Secuential Access to CUDA

David_Lisin · July 2, 2009, 2:26pm

Hi everyone, I was wondering if someone could point me in the right direction.

I need to get the following code running in CUDA:

for(i=0;i<rowsmatrix;i++){

	acumul[0]=matrix[i]*matrix[i+rowsmatrix];

	output[0]+=acumul[0];

	for(j=1;j<colsmatrix-1;j++){

		   acumul[j]=acumul[j-1]*matrix[j*rowsmatrix+i+colsmatrix];

		   output[j]+=acumul[j];

	}

}

The problem is that obviously each thread is created, and executude non-secuentially. Therefore, thread 7 may execute before thread 6.

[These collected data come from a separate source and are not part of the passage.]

First-principles data

In3N2P (Cmc2_1) by PBEsol → mean atomic volume 18.2 Å³/atom
NaCl by PET-OMAD-S (machine-learned potential) → mean atomic volume 22.1 Å³/atom; vs experimental value: volume = 22.43 Å³/atom (diffraction)
Ga3Nb4 (P6/mmm) by r2SCAN → mean atomic volume 16.4 Å³/atom
alpha-SnS (Pnma), (001) in-plane biaxial strain of +1.6% by PBEsol (remark: doubtful: it relaxed to a cell whose proportions differ from the given one's by over 8%) → mean atomic volume 23.8 Å³/atom; vs experimental value: unstrained SnS (Pnma): volume = 24.31 Å³/atom (diffraction)
C20H18 (C2) by PET-MAD-S 1.6+D3(BJ) (machine-learned potential) → mean atomic volume 8.8 Å³/atom; vs experimental value: volume = 9.16 Å³/atom (130 K, diffraction)
HgAuHf4C2 (P-6m2) by r2SCAN → mean atomic volume 16.7 Å³/atom
Ge7Si2C (R3m), external pressure of 12 GPa by r2SCAN → mean atomic volume 17.9 Å³/atom
GaBPAs (R3m) by optB88-vdW → mean atomic volume 17.8 Å³/atom
Au5Mo (P-62m), (0001) in-plane biaxial strain of -1% by EAM (force field) → mean atomic volume 17.0 Å³/atom
SiH4 (C2/c), external pressure of 4 GPa by rev-vdW-DF2 (remark: doubtful: two programs disagree under rev-vdW-DF2) → mean atomic volume 9.0 Å³/atom
In3As2Sb (Immm), (001) in-plane biaxial strain of +3% by r2SCAN → mean atomic volume 25.5 Å³/atom
C2H6Hg2O6S2 (C2/c), external pressure of 6 GPa by rVV10 → mean atomic volume 10.5 Å³/atom
Ti4Pd4AgAu3 (Imm2) by PET-OMat-S (machine-learned potential) → mean atomic volume 16.3 Å³/atom
C2H6Br5SeTa (Cmc21) by rVV10 → mean atomic volume 19.6 Å³/atom
Rh7Ge (Pmm2) by MACE-MPA-0 (machine-learned potential) → mean atomic volume 14.1 Å³/atom
MoWNbTe6 (Cm) by r2SCAN+rVV10 → mean atomic volume 25.9 Å³/atom
Ca2RhO4 (I4/mmm) by MACE-MPA-0 (machine-learned potential) → mean atomic volume 12.9 Å³/atom
Fe2Hf (Fd-3m), magnetic configuration: parallel by PBEsol → mean atomic volume 13.5 Å³/atom
6H-ZnS (P6_3mc), (10-10) in-plane biaxial strain of +1% by HSE06 → mean atomic volume 20.2 Å³/atom; vs experimental value: unstrained ZnS (16-layer polytype, P63mc): volume = 19.78 Å³/atom (diffraction)
PbH3BrClF (Pnma) by r2SCAN+rVV10 → mean atomic volume 20.5 Å³/atom
Sn3S2Se4 (P3m1) by rev-vdW-DF2 → mean atomic volume 25.2 Å³/atom
LaNi2Al5 (Immm) by MACE-MPA-0 (machine-learned potential) → mean atomic volume 17.2 Å³/atom
δ-SnAu (P6_3/mmc) by PBEsol+D3(BJ) → mean atomic volume 21.8 Å³/atom; vs experimental value: volume = 22.35 Å³/atom (diffraction)
Ga4PAsSb2 (Amm2) by HSE06 → mean atomic volume 25.1 Å³/atom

In this case, when lookin for acumul[j-1] when calculating acumul[j], we would get the wrong value, as it hasnt been calculated.

Could anyone please guide me in the right direction.

Thanks in advance,

David

jack · July 2, 2009, 2:47pm

Are you trying to implement an algorithm for a specific problem? Perhaps there is another algorithm that parallelizes better than this one.

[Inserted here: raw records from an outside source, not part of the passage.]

DFT results

Within HSE06 on r2SCAN geometries, an In atom (bonded to 5 O at 2.06 to 2.22 Å) in amorphous InGaZnO4 of low density (4.75 g/cm³) (defect-free, quenched sample 5) (remark: such values missed their lab check, which had only other elements; a learned potential made the glass) is found to have a ¹¹⁵In quadrupole coupling C_Q (eQV_zz/h) of -186 MHz.
An In atom (bonded to 6 O; 2.72 Å from the defect) at interstitial H (charge -1; as a hydroxyl; nearest metals Zn at 2.6 Å, In at 2.7 Å, In at 2.8 Å, Zn at 2.9 Å and Zn at 2.9 Å) in a-In-Zn-O (cation ratio In:Zn = 1:3) was studied in r²SCAN (remark: such values missed their lab check, which had only other elements; a learned potential made the glass; it may ionize in a larger cell; metals trap two of the electrons, and in HSE06 such forms are almost never as stable as charge +1), where its ¹¹⁵In quadrupole coupling C_Q (eQV_zz/h) equals 305 MHz and its EFG asymmetry parameter η equals 0.41.
Within HSE06 on r2SCAN geometries, an In atom (bonded to 5 O; to 6 O without the defect; 2.59 Å from the defect) at an O vacancy holding one H (charge +1; as H on metal; the missing O was bonded to 2 In, 1 Ga and 1 Zn; nearest metals Zn at 1.9 Å, In at 2.2 Å, Ga at 2.4 Å, In at 2.6 Å and Zn at 3.1 Å) in a-InGaZnO (In:Ga:Zn = 2:1:2) (remark: such values missed their lab check, which had only other elements; a learned potential made the glass) is found to have a ¹¹⁵In quadrupole coupling C_Q (eQV_zz/h) of 207 MHz.
An In atom (bonded to 5 O; 3.88 Å from the defect) at an O vacancy (charge +2; the missing O was bonded to 2 In and 1 Ga; nearest metals Ga at 1.9 Å, In at 2.2 Å, In at 2.2 Å, In at 3.4 Å and In at 3.8 Å) in a-InGaZnO (In:Ga:Zn = 3:1:1) was studied in LAK on r2SCAN geometries (remark: such values missed their lab check, which had only other elements; a learned potential made the glass; includes a lasting rearrangement of the glass), where its ¹¹⁵In quadrupole coupling C_Q (eQV_zz/h) equals 227 MHz.
Within HSE06 on r2SCAN geometries, an In atom (bonded to 5 O; 2.76 Å from the defect) at interstitial H (charge -1; as a hydroxyl; nearest metals Ga at 2.4 Å, In at 2.7 Å, In at 2.7 Å, In at 2.8 Å and In at 2.8 Å) in a-InGaZnO (In:Ga:Zn = 2:1:1) (remark: such values missed their lab check, which had only other elements; a learned potential made the glass; metals trap two of the electrons, and in HSE06 such forms are almost never as stable as charge +1; the sign means little, as η is near 1) is found to have a ¹¹⁵In quadrupole coupling C_Q (eQV_zz/h) of 103 MHz.
An In atom (bonded to 5 O; to 6 O without the defect; 2.34 Å from the defect) at an O vacancy (charge 0; the missing O was bonded to 2 In and 2 Zn; nearest metals Zn at 1.6 Å, In at 2.0 Å, Zn at 2.1 Å, In at 2.3 Å and Zn at 3.4 Å) in amorphous In-Zn oxide (In:Zn = 1:1) was studied in HSE06 on r2SCAN geometries (remark: such values missed their lab check, which had only other elements; a learned potential made the glass; it may ionize in a larger cell), where its ¹¹⁵In quadrupole coupling C_Q (eQV_zz/h) equals -251 MHz.
An In atom (bonded to 6 O at 2.13 to 2.28 Å) in a-InGaZnO (In:Ga:Zn = 3:1:2) (defect-free, quenched sample 7) was studied in HSE06 on r2SCAN geometries (remark: such values missed their lab check, which had only other elements; a learned potential made the glass), where its ¹¹⁵In quadrupole coupling C_Q (eQV_zz/h) equals 78 MHz.
Within r2SCAN with semicore states, an In atom (bonded to 6 O at 2.09 to 2.33 Å) in a-In-Ga-O (cation ratio In:Ga = 3:1) (defect-free, quenched sample 1) (remark: such values missed their lab check, which had only other elements; a learned potential made the glass; the sign means little, as η is near 1) is found to have a ¹¹⁵In quadrupole coupling C_Q (eQV_zz/h) of 245 MHz.
Within LAK on r2SCAN geometries, an In atom (bonded to 6 O; 3.59 Å from the defect) at an O vacancy (charge +2; the missing O was bonded to 1 In, 1 Ga and 1 Zn; nearest metals Zn at 2.0 Å, Ga at 2.5 Å, In at 2.5 Å, Zn at 3.2 Å and Ga at 3.6 Å) in amorphous In-Ga-Zn oxide (In:Ga:Zn = 4:2:3) (remark: such values missed their lab check, which had only other elements; a learned potential made the glass) is found to have a ¹¹⁵In quadrupole coupling C_Q (eQV_zz/h) of -200 MHz.
Within HSE06 on r2SCAN geometries, an In atom (bonded to 5 O; 3.59 Å from the defect) at an O vacancy (charge +2; the missing O was bonded to 4 In; nearest metals In at 2.2 Å, In at 2.3 Å, In at 2.3 Å, In at 2.7 Å and In at 3.6 Å) in amorphous In2O3 (remark: such values missed their lab check, which had only other elements; a learned potential made the glass; includes a lasting rearrangement of the glass) is found to have a ¹¹⁵In quadrupole coupling C_Q (eQV_zz/h) of -208 MHz.
An In atom (with a share of the trapped electrons; neighbours O at 2.12, 2.25, 2.27 and 2.64 Å; nearest metal In at 3.19 Å; 2.48 Å from the defect) at interstitial H (charge -1; as a hydroxyl; nearest metals In at 2.5 Å, Zn at 2.6 Å, In at 2.7 Å, In at 2.7 Å and In at 3.0 Å) in a-InGaZnO (In:Ga:Zn = 4:1:1) was studied in LAK on r2SCAN geometries (remark: such values missed their lab check, which had only other elements; a learned potential made the glass; it may ionize in a larger cell; metals trap two of the electrons, and in HSE06 such forms are almost never as stable as charge +1), where its ¹¹⁵In quadrupole coupling C_Q (eQV_zz/h) equals -340 MHz and its EFG asymmetry parameter η equals 0.27.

Otherwise, you are probably out of luck. Not all code can be ported to CUDA, since there are some inherently sequential problems.

David_Lisin · July 2, 2009, 2:58pm

Thanks for answering! Unfortunately I cant change the algorithm, so looks like Im going to have to bash my head against the wall until I can resolve the problem!!

avidday · July 2, 2009, 3:23pm

There are several parallel prefix sum implementations for CUDA floating around that will do what you want (I think the thrust class lib has one, for example).